SummaryIn the ever‐evolving realm of cloud computing, the challenge of intrusion detection has grown increasingly intricate and vital. With the proliferation of cyber‐attacks and the widespread use of virtualized environments, there is a pressing need for network security solutions that are not only innovative and robust but also easily comprehensible. These solutions must possess the ability to effectively detect malicious activities, provide visibility into network operations, adapt to changing requirements, and promptly alert stakeholders to any suspicious behavior. In this study, we introduce a groundbreaking approach known as fuzzy logic‐driven optimized long short‐term memory (LSTM)—FLOLSTM, specifically designed for hypervisor‐based environments.
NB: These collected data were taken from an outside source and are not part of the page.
Approximate values from a learned model for possibly hypothetical materials (not first-principles results):

compound; symmetry; theory; electron effective mass m* [m_0]
Si22H26Br2CuN2O4; P-1, #2; ML-r2SCAN+rVV10; 5
ordered Cs1.5K0.5ZnH4; P-3m1, #164; ML-r2SCAN; 0.6
NaCaB5O9; P21/c, #14; ML-r2SCAN; 0.6
RbAgSn2Br6; P-3m1, #164; ML-r2SCAN+rVV10; 0.5
C6H6CdINO3; P-1, #2; ML-r2SCAN+rVV10; 8
Ti4Cd6B2O15; P2/m, #10; ML-r2SCAN+U; 0.6
PtBe5; F-43m, #216; ML-r2SCAN; 0.5
Cs2Sn2O3; Pnma, #62; ML-r2SCAN; 1.6
γ-lead tetragermanate; -; ML-r2SCAN+rVV10; 1.4
BaCdOTe; P63mc, #186; ML-r2SCAN+rVV10; 0.21
Mg2(CH2O2N)(BO3); C2, #5; ML-r2SCAN+rVV10; 3
C20H20N10CuO2S4; P-1, #2; ML-r2SCAN+rVV10; 23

By integrating fuzzy logic with an optimized LSTM neural network, FLOLSTM aims to significantly enhance the detection of attack traffic within hypervisor networks by combining the interpretability and uncertainty management capabilities of fuzzy logic with the temporal pattern recognition prowess of LSTM. The research methodology involves meticulous data collection from hypervisor monitors, followed by rigorous cleaning and preprocessing to enhance data reliability. Subsequently, the preprocessed data is input into the FLOLSTM classifier to identify malicious activities. Furthermore, the performance of the LSTM is fine‐tuned using the waterwheel plant optimization (WPO) algorithm. Experimental evaluations compare the efficiency of the proposed FLOLSTM with existing techniques across various metrics including accuracy, recall, precision, F‐measure, specificity, false‐positive rate (FPR), and false‐negative rate (FNR). Overall, the FLOLSTM model represents a significant advancement in intrusion detection for cloud environments, offering a potent blend of interpretability, accuracy, and efficiency. Its superior performance underscores its capacity to enhance network security and effectively mitigate cyber threats in dynamic and virtualized settings, thereby making a substantial impact on the field of cyber security.